“‘[A]nti-capitalist’ movements [targeting corporations and transnational institutions like the IMF and World Bank] have been effective in bringing to light the devastating effects of ‘globalization’, especially in capturing the attention of the advanced [sic] capitalist world, which has long ignored the consequences of global capitalism. They have raised the consciousness of many people throughout the world, and they have offered the promise of new oppositional forces. But it may be that it some respects they are based on faulty premises. The conviction that global corporations are the ultimate source of globalization’s evils, and that the power of global capital is politically represented above all in supranational institutions like the WTO, may be based on the assumption that global capitalism behaves the way it does because it is global, rather than (or more than) because it is capitalist. The principle task for oppositional forces, it seems, is to target the instruments of capital’s global reach rather than to challenge the capitalist system itself.There are so many insightful articles, books, and films about corporate misdeeds, the destructiveness of transnational agencies, the culture and psychology of colonialism, and the history of US overt and covert foreign intervention. But too often they lack a firm appreciation of the economic forces at work (some otherwise useful books don’t even list capitalism in the index).** Meanwhile, good, readable general books on capitalist imperialism are hard to find.
In fact, many participants in movements of this kind are not so much anti-capitalist as anti-‘globalization’, or perhaps anti-neoliberal, or even just opposed to particularly malignant corporations. They assume that the detrimental effects of the capitalist system can be eliminated by taming global corporations or by making them more ‘ethical’, ‘responsible’, and socially conscious.
But even those who are more inclined to oppose the capitalist system itself may assume that the more global the capitalist economy becomes, the more global the political organization of capital will be. So, if globalization has made the national state increasingly irrelevant, anti-capitalist struggles must move immediately beyond the nation state, to the global institutions where the power of global capital truly lies.

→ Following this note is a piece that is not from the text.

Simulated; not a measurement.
{"formula": "Ca3Zn8Sn3", "space_group": "Immm", "property": "relaxed structure and formation energy", "method": {"name": "r²SCAN", "program": "dft", "known_error": "On alloys and other crystals with few anions or none in our tests, it missed measured formation enthalpies by 0.05 eV per atom and volumes by 1.5% on average. Its competing phases and elements may have used any of our builds. Put on one zero, their energies agreed within 0.13 meV per atom in nine of ten, but about one magnetic run in fifty ended in another state."}, "notes": ["A learned potential took the relaxation's first steps, and DFT finished it. No distortion of lower symmetry was looked for, except any that an order of spins or orbitals brings, so the crystal may be unstable against one.", "The values with spin–orbit coupling rest on a further run, with no atom moved. All the others leave it out.", "The hull is built from a list of measured and predicted phases of these elements, in the same method. Most of those were relaxed by a learned potential and then loosely by DFT, which in a few left the potential's cell as it was.", "The states at the Fermi level are averaged over about 0.1 eV.", "A label such as Ca1 counts that element's sites, in the structure's order.", "The formation energy is relative to fcc Ca, hcp Zn and grey Sn.", "Our list of phases has no other structure of this formula, so none was compared.", "r²SCAN puts grey tin, the reference for Sn, about 0.1 eV per atom too far below white tin, the metal (against the real difference in Mehl et al., arXiv:2010.07168). So a metal's formation energy can be about 0.1 eV too high for each Sn atom, as our fit to measured intermetallics also finds, with a wide scatter. That changes its energy above the hull only where elemental Sn is a competing phase."], "structure": {"cell": {"a": 4.305, "b": 10.303, "c": 12.984}, "sites": [["Ca", "2a", 0, 0, 0], ["Ca", "4i", 0, 0, 0.3109], ["Zn", "8l", 0, 0.2567, 0.1635], ["Zn", "8l", 0, 0.3796, 0.3326], ["Sn", "2d", 0.5, 0, 0.5], ["Sn", "4h", 0, 0.2271, 0.5]], "relaxed_in": "r²SCAN", "before_relaxation": {"source": "a calculated one from the Alexandria database", "space_group": "Immm", "cell": {"a": 4.419, "b": 10.29, "c": 13.093}, "sites": [["Ca", "2a", 0, 0, 0], ["Ca", "4i", 0, 0, 0.3092], ["Zn", "8l", 0, 0.2572, 0.1571], ["Zn", "8l", 0, 0.3781, 0.3303], ["Sn", "2d", 0.5, 0, 0.5], ["Sn", "4h", 0, 0.224, 0.5]]}}, "values": {"formation_energy_eV_per_atom": -0.298, "energy_above_hull_meV_per_atom": 110, "cohesive_energy_eV_per_atom": 2.28, "band_gap_eV": 0.0, "states_at_fermi_level_per_eV_per_atom": 0.35, "unenhanced_sommerfeld_coefficient_mJ_per_K2_per_mol_of_atoms": 0.83, "density_g_per_cm3": 5.76, "volume_Å3_per_atom": 20.57, "magnetic_order": "none", "formation_energy_with_spin_orbit_eV_per_atom": -0.297, "band_gap_with_spin_orbit_eV": 0.0, "states_at_fermi_level_with_spin_orbit_per_eV_per_atom": 0.35, "dimensions_of_bonding": 3, "is_polar": false, "nearest_neighbours_Å": {"Zn–Zn": 2.48, "Zn–Sn": 2.68, "Ca–Zn": 3.11, "Sn–Sn": 3.18}, "neighbours": {"Ca1": "12 Zn (8 at 3.30 and 4 at 3.39 Å) and 4 Sn at 3.54 Å", "Ca2": "10 Zn (4 at 3.11, 2 at 3.26 and 4 at 3.32 Å) and 4 Sn (2 at 3.27 and 2 at 3.39 Å)", "Zn1": "5 Zn (1 at 2.53, 2 at 2.57 and 2 at 3.11 Å), 3 Sn (2 at 3.03 and 1 at 3.29 Å) and 4 Ca (1 at 3.26, 2 at 3.32 and 1 at 3.39 Å) [distorted cuboctahedron]", "Zn2": "4 Zn (1 at 2.48, 1 at 2.53 and 2 at 2.57 Å), 1 Sn at 2.68 Å and 4 Ca (2 at 3.11 and 2 at 3.30 Å)", "Sn1": "4 Sn at 3.18 Å, 4 Ca at 3.27 Å and 4 Zn at 3.29 Å", "Sn2": "6 Zn (2 at 2.68 and 4 at 3.03 Å, the nearest two 108° apart), 2 Sn at 3.18 Å and 4 Ca (2 at 3.39 and 2 at 3.54 Å) [distorted cuboctahedron]"}, "lowest_mixture_of_other_formulas": [{"formula": "CaZnSn", "space_group": "P6_3mc", "share_of_atoms": 0.552, "formation_energy_eV_per_atom": -0.59, "structure_is_from": "the Materials Project"}, {"formula": "Ca4Zn51", "space_group": "R-3", "share_of_atoms": 0.418, "formation_energy_eV_per_atom": -0.196, "structure_is_from": "the Materials Project"}, {"formula": "Sn", "share_of_atoms": 0.03}], "energy_above_that_mixture_meV_per_atom": 110}, "notes_on_the_results": {"notes": ["No lower state came from starting with parallel spins."]}, "run_times": {"relaxation_and_ground_state": ["The learned potential PET-MAD, first guess at the structure, which DFT may not use (14 atoms): 16 s on 4 vCPUs (Intel Xeon).", "r²SCAN single point, 2 runs (14 atoms): 11 s (135 k-points, light settings) and 12 s (40 k-points, spin-polarised) on 4 vCPUs (AMD EPYC).", "r²SCAN single point, 3 runs (14 atoms): from 8 s (135 k-points, spin-polarised, light settings) to 20 s (324 k-points) on 16 vCPUs (Intel Xeon), summing to 38 s.", "r²SCAN relaxation, 2 runs (14 atoms): 20 s (135 k-points, 5 steps) and 20 s (324 k-points, 4 steps) on 16 vCPUs (Intel Xeon).", "r²SCAN single point with band energies (14 atoms, 160 k-points, bands at 148 k-points): 32 s on 16 vCPUs (Intel Xeon).", "r²SCAN single point with density of states (14 atoms, 81 k-points, 648-point k-mesh for the density of states): 17 s on 16 vCPUs (Intel Xeon).", "r²SCAN+SOC single point with density of states (14 atoms, 81 k-points, 648-point k-mesh for the density of states): 49 s on 16 vCPUs (Intel Xeon).", "Together these used 50 vCPU-minutes."]}}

We need to examine these assumptions critically, but not because anti-capitalist movements are wrong in their conviction that transnational corporations are doing great damage and need to be challenged, or that the WTO and the IMF are doing the work of global capital – which is certainly true. Nor are these movements wrong in their internationalism or their insistence on solidarity among oppositional forces throughout the world.* We need to scrutinize the relation between global capital and national states because even the effectiveness of international solidarity depends on an accurate assessment of the forces available to capital and those accessible to opposition.” – Ellen Meiksins Wood, Empire of Capital, pp. 137-139
Understanding capitalism’s tendencies and imperatives and how they shape political culture, domestic and foreign policy, and global power relations is indispensable for addressing every issue today. As the quote above suggests, it’s also essential for anyone fighting for a better, radically different world.
Ellen Meiksins Wood’s Empire of Capital - written as the Bush administration prepared the US invasion of Iraq - is the rare work that can help people develop such an understanding. If I were teaching these days, I would assign it. Refreshingly minimalist (I don’t know if it contains a single extraneous sentence), beautifully organized, and free of jargon, it makes its case clearly and thoughtfully. A book like this doesn’t, of course, replace more targeted studies, but it crucially contextualizes them.
* The insistence on solidarity seems to have been decreasing in recent years, leaving some struggles against, for example, trade policy open to exploitation or cooptation by nationalist and imperialist forces.
** This isn’t to argue that the authors themselves lack this appreciation, although this is sometimes the case. What’s important is that the arguments aren’t adequately situated within the capitalist context.